A
quarter of the world's population relies on unsafe drinking
water while half lacks basic sanitation, the U.N. said.
Meanwhile, nearly three quarters of recent disasters have been
related to water.
"We are draining humanity's lifeblood through vampiric
overconsumption and unsustainable use, and evaporating it
through global heating," said U.N. Secretary General Antonio
Guterres.
Ensuring access to clean drinking water and sanitation is part
of the 17-point to-do list the U.N. has set for sustainable
development, alongside ending hunger and poverty, achieving
gender equality, and taking action on climate change.
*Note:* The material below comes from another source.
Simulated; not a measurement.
{"material": "amorphous Zr₇₂Si₂₈ oxide", "family": "amorphous high-κ oxides", "design": {"base": "Zr", "second": "Si", "second_percent": 28, "third": null, "third_percent": 0, "fourth": null, "fourth_percent": 0, "nitrogen": 0}, "nominal_atomic_percent": {"O": 66.67, "Si": 9.33, "Zr": 24.0}, "method": "One cell of this glass, which learned potentials quenched from the melt and DFT then relaxed. One cell's values scatter about the glass's. Springs kept the hot anions from pairing. So fast a quench leaves more disorder than a real glass has, and the composition may really crystallise or unmix. VASP then calculated the cells in r²SCAN+rVV10 at one k-point, without spin. A cell counts as relaxed if no force is over 0.15 eV/Å. A learned potential proposes how the ions follow a strain or a field, and directions in which it slides are pinned. That can leave one cell's modulus a fifth too high. The moduli are Voigt's averages, an upper bound. Neighbours are counted within 1.32 times the cation's usual distance to its three nearest anions, and their means are over the cations. The mean bond length averages each kind of bond's median. The formation energy is from the elements' crystals and molecules, whose runs had their own cutoff and k-meshes, with no correction. The electrons' responses are plain r²SCAN's. The spectrum is of independent electrons on a finer mesh, with the empty bands raised by HSE06's shift. Tauc's line is fitted where α is 30,000 to 200,000 per cm, and no gap is given where it ends well below the cells' lowest transitions. The index is at 633 nm, from ε∞ in a finite field, with that spectrum's dispersion.", "check_against_measurements": {"summary": "Against measurements on dense films and bulk glasses of oxides and oxynitrides, this method's mean error, and its root-mean-square error in a change, were: density 1% low and 5% (45 cases); Young's modulus 18% low and 21% (29 cases); index 1% high and 3% (34 cases); dielectric constant κ 3% low and 37% (76 cases); Tauc gap 13% low and 23% (31 cases, and 1 with no value). Over amorphous materials of all sorts, they were 1% high and 2% for 50 bond lengths, and 1% high and 13% for 53 coordination numbers. No formation energy or thermal conductivity was compared.", "properties": {"density": {"bar": "met", "least_change_taken_as_resolved": "12%"}, "Young's modulus": {"bar": "missed, with an error in a change of 21% (23% among films), against a bar of 11% and 64% for predicting no change", "least_change_taken_as_resolved": "26%"}, "refractive index": {"bar": "missed, with an error in a change of 4.1% among films, against a bar of 3.5% and 19% for predicting no change", "least_change_taken_as_resolved": "7%"}, "dielectric constant κ": {"bar": "missed, with an error in a change of 37% (45% among films), against a bar of 15% and 90% for predicting no change", "least_change_taken_as_resolved": "57%"}, "Tauc gap": {"bar": "missed, with an error in a change of 23%, against a bar of 9% and 39% for predicting no change", "least_change_taken_as_resolved": "26%"}, "mean bond length": {"bar": "missed, with an error in a change of 2.7% among films, against a bar of 2% and 22% for predicting no change", "least_change_taken_as_resolved": "4%"}, "mean coordination number": {"bar": "missed, with an error in a change of 13% (15% among films), against a bar of 10% and 69% for predicting no change", "least_change_taken_as_resolved": "17%"}}}, "known_limit": "In the comparison with measurements, five of nine films with much La or Zr had a calculated κ of 1.6 to 1.8 times the measured one, though two of LaLuO₃ had a third too little. So a rise in κ that comes from adding either may not be real.", "atoms_in_the_cell": {"O": 66, "Si": 9, "Zr": 24}, "density_g_per_cm3": 4.467, "youngs_modulus_gpa": 109.222, "mean_coordination": 5.727, "mean_bond_length_angstrom": 2.041, "formation_energy_ev_per_atom": -3.435, "static_dielectric_constant": 15.338, "refractive_index": 1.978, "tauc_gap_ev": 5.275, "bulk_modulus_gpa": 96.323, "shear_modulus_gpa": 41.656, "electronic_dielectric_constant": 3.795, "hse06_gap_between_levels_at_gamma_ev": 4.871, "failures": [], "structure_from_the_learned_potential": {"cubic_cell_side_angstrom": 10.922, "positions_angstrom": {"O": [[9.607, 2.06, 1.003], [5.061, 2.529, 8.728], [9.259, 0.086, 2.578], [4.822, 0.352, 2.953], [8.028, 5.602, 5.071], [1.711, 3.784, 8.569], [5.631, 8.526, 8.828], [9.933, 6.446, 3.671], [6.701, 9.255, 3.165], [9.348, 5.852, 0.898], [0.049, 7.635, 5.936], [4.248, 5.094, 7.22], [1.029, 9.815, 2.59], [4.582, 0.974, 10.851], [7.254, 6.509, 2.336], [2.467, 5.928, 0.965], [6.186, 6.332, 7.967], [8.219, 2.912, 4.618], [9.478, 10.246, 10.888], [3.376, 8.093, 10.172], [2.162, 0.772, 4.183], [6.01, 7.151, 4.562], [5.867, 8.528, 0.959], [0.478, 4.206, 0.438], [2.72, 3.54, 5.343], [0.111, 7.408, 8.375], [9.079, 9.441, 8.064], [1.073, 7.343, 2.596], [6.742, 10.293, 10.343], [6.844, 3.907, 7.046], [8.536, 7.848, 10.262], [6.82, 0.33, 6.982], [5.089, 4.622, 4.598], [6.9, 0.839, 1.643], [1.087, 9.889, 10.887], [4.902, 10.003, 5.0], [9.032, 4.001, 2.582], [3.509, 8.073, 2.835], [3.357, 9.924, 1.256], [2.628, 1.46, 9.124], [3.745, 2.816, 3.211], [8.806, 6.586, 7.403], [5.092, 2.16, 5.482], [10.861, 2.468, 4.915], [4.496, 10.805, 8.611], [5.082, 5.675, 1.445], [0.037, 5.173, 6.511], [6.574, 3.206, 2.138], [7.055, 4.501, 10.336], [7.183, 0.6, 4.402], [10.613, 10.74, 5.678], [0.279, 1.967, 9.983], [3.741, 8.544, 7.068], [9.043, 8.336, 1.923], [0.084, 7.615, 0.209], [9.102, 8.954, 4.682], [1.06, 1.895, 1.662], [4.273, 5.429, 9.888], [7.073, 8.733, 6.584], [3.929, 3.494, 0.657], [1.052, 9.89, 8.171], [9.049, 1.432, 6.657], [2.29, 6.638, 7.573], [0.683, 1.77, 7.328], [0.681, 4.392, 3.408], [1.919, 9.012, 4.924]], "Si": [[5.987, 10.545, 3.878], [4.243, 3.272, 4.717], [4.202, 1.319, 9.295], [3.825, 5.108, 0.546], [9.43, 7.434, 0.623], [1.294, 2.229, 8.746], [10.603, 1.369, 6.126], [0.093, 2.695, 0.515], [10.385, 6.612, 7.106]], "Zr": [[5.012, 2.037, 1.636], [1.679, 8.561, 6.927], [4.136, 7.037, 8.52], [7.485, 4.839, 1.334], [1.664, 2.53, 3.62], [7.042, 2.129, 6.075], [10.818, 0.048, 1.288], [7.67, 9.93, 1.077], [8.625, 10.238, 6.289], [0.359, 5.609, 1.869], [9.669, 4.442, 4.473], [4.83, 9.692, 10.571], [5.821, 4.344, 8.818], [5.314, 7.385, 2.545], [10.676, 9.145, 9.488], [2.107, 8.321, 0.984], [3.061, 10.071, 3.437], [8.284, 1.895, 2.724], [5.365, 9.794, 7.042], [6.157, 5.638, 5.92], [0.143, 8.482, 4.002], [7.636, 7.895, 8.415], [8.058, 7.409, 3.949], [2.193, 4.75, 6.977]]}}, "structure_relaxed_by_dft": {"cubic_cell_side_angstrom": 10.915, "positions_angstrom": {"O": [[9.548, 2.081, 0.979], [5.142, 2.497, 8.724], [9.314, 0.124, 2.628], [4.822, 0.345, 2.949], [8.033, 5.634, 5.117], [1.663, 3.848, 8.573], [5.577, 8.513, 8.8], [9.92, 6.438, 3.683], [6.699, 9.228, 3.142], [9.351, 5.861, 0.922], [0.007, 7.643, 5.922], [4.222, 5.074, 7.246], [1.041, 9.784, 2.578], [4.601, 0.941, 10.835], [7.277, 6.555, 2.319], [2.487, 5.89, 0.981], [6.157, 6.336, 7.961], [8.207, 2.914, 4.633], [9.473, 10.258, 10.881], [3.339, 8.069, 10.143], [2.164, 0.756, 4.178], [5.99, 7.144, 4.544], [5.851, 8.519, 0.937], [0.471, 4.2, 0.432], [2.721, 3.512, 5.336], [0.15, 7.444, 8.357], [9.066, 9.421, 8.086], [1.066, 7.31, 2.563], [6.75, 10.235, 10.269], [6.829, 3.917, 7.031], [8.457, 7.861, 10.337], [6.813, 0.314, 6.991], [5.08, 4.622, 4.603], [6.915, 0.795, 1.638], [1.104, 9.902, 10.888], [4.902, 9.965, 4.976], [9.056, 4.016, 2.602], [3.498, 8.046, 2.793], [3.362, 9.906, 1.24], [2.659, 1.559, 9.135], [3.745, 2.81, 3.191], [8.798, 6.602, 7.497], [5.093, 2.14, 5.46], [10.858, 2.44, 4.922], [4.458, 10.804, 8.579], [5.111, 5.647, 1.447], [10.91, 5.18, 6.501], [6.597, 3.188, 2.124], [7.066, 4.553, 10.329], [7.19, 0.575, 4.412], [10.645, 10.7, 5.759], [0.273, 1.962, 9.977], [3.697, 8.578, 7.06], [9.117, 8.366, 1.952], [0.08, 7.631, 0.161], [9.085, 8.968, 4.674], [1.019, 1.896, 1.667], [4.278, 5.435, 9.882], [7.066, 8.709, 6.587], [3.969, 3.468, 0.629], [1.082, 9.93, 8.182], [9.047, 1.418, 6.66], [2.279, 6.647, 7.459], [0.7, 1.802, 7.336], [0.694, 4.385, 3.453], [1.908, 8.962, 4.872]], "Si": [[5.994, 10.524, 3.861], [4.241, 3.261, 4.703], [4.223, 1.326, 9.288], [3.843, 5.086, 0.543], [9.44, 7.443, 0.638], [1.296, 2.276, 8.757], [10.611, 1.358, 6.149], [0.055, 2.695, 0.509], [10.362, 6.631, 7.115]], "Zr": [[5.032, 2.01, 1.633], [1.648, 8.597, 6.884], [4.084, 7.019, 8.482], [7.478, 4.856, 1.337], [1.653, 2.518, 3.62], [7.035, 2.117, 6.089], [10.826, 0.04, 1.295], [7.662, 9.896, 1.03], [8.623, 10.217, 6.299], [0.347, 5.565, 1.896], [9.654, 4.448, 4.51], [4.806, 9.663, 10.537], [5.824, 4.351, 8.816], [5.311, 7.367, 2.538], [10.699, 9.18, 9.474], [2.114, 8.285, 0.971], [3.054, 10.047, 3.425], [8.296, 1.891, 2.73], [5.344, 9.784, 7.017], [6.148, 5.642, 5.928], [0.113, 8.446, 3.954], [7.6, 7.918, 8.464], [8.039, 7.419, 3.965], [2.158, 4.742, 6.936]]}}, "run_times": ["melt and quench on the learned potential PET-MAD-S 1.6, 6 runs (99 to 102 atoms): 7,022 to 9,393 s each on 4 vCPUs (AMD EPYC).", "r²SCAN+rVV10 relaxation in VASP, 6 runs (99 to 102 atoms): 268 to 1,523 s each on 16 vCPUs (AMD EPYC, Intel Xeon).", "r²SCAN response to a field in VASP, 4 runs (99 to 102 atoms): 900 to 1,843 s each on 16 vCPUs (AMD EPYC, Intel Xeon).", "r²SCAN+rVV10 force constants in VASP, 4 runs (99 to 102 atoms): 480 to 949 s each on 16 vCPUs (AMD EPYC, Intel Xeon).", "r²SCAN+rVV10 elastic constants in VASP, 5 runs (99 to 102 atoms): 573 to 1,002 s each on 16 vCPUs (AMD EPYC, Intel Xeon).", "HSE06 levels in VASP, 4 runs (99 to 102 atoms): 147 to 242 s each on 16 vCPUs (Intel Xeon).", "r²SCAN optical spectrum in VASP, 4 runs (99 to 102 atoms): 529 to 1,026 s each on 16 vCPUs (AMD EPYC, Intel Xeon).", "r²SCAN+rVV10 elastic constants in VASP, with no result: 1,615 s on 16 vCPUs (AMD EPYC).", "r²SCAN response to a field in VASP (again, by damped steps, as the Born charges had missed their sum rule) (99 atoms): 1,563 s on 16 vCPUs (Intel Xeon)."]}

The three-day conference beginning on Wednesday in New York is
not intended to produce the kind of binding accord that emerged
from climate meetings in Paris in 2015, or a framework like the
one set for nature protection in Montreal in 2022.
Instead, the aim is for a "Water Action Agenda" that will
contain voluntary commitments and create "political momentum".
The United States said it would invest $49 billion in water and
sanitation at home and around the world.
U.S. Ambassador to the U.N. Linda Thomas-Greenfield said this
money would "help create jobs, prevent conflicts, safeguard
public health, reduce the risk of famine and hunger, and enable
us to respond to climate change and natural disasters". She gave
no timeline for the investments or details on how much money
would be spent where.
Hundreds of action plans were sent to the U.N. before the
conference started, but the World Resources Institute research
group said that while "some commitments offer inspiration, more
of them miss the mark", variously lacking funding or performance
targets, or neglecting to address climate change.
WRI singled out two projects for praise: one to spend $21.2
million through 2029 on "climate-smart" agriculture and wetland
restoration in the desertifying Niger River basin, and another
from 1,729 companies that calculate they can make water-related
investments worth $436 billion.
Scientists, economists and policy experts grouped together by
the government of the Netherlands in the Global Commission on
the Economics of Water recommended phasing out some $700 billion
in agricultural and water subsidies, and facilitating
partnerships between development finance institutions and
private investors to improve water systems.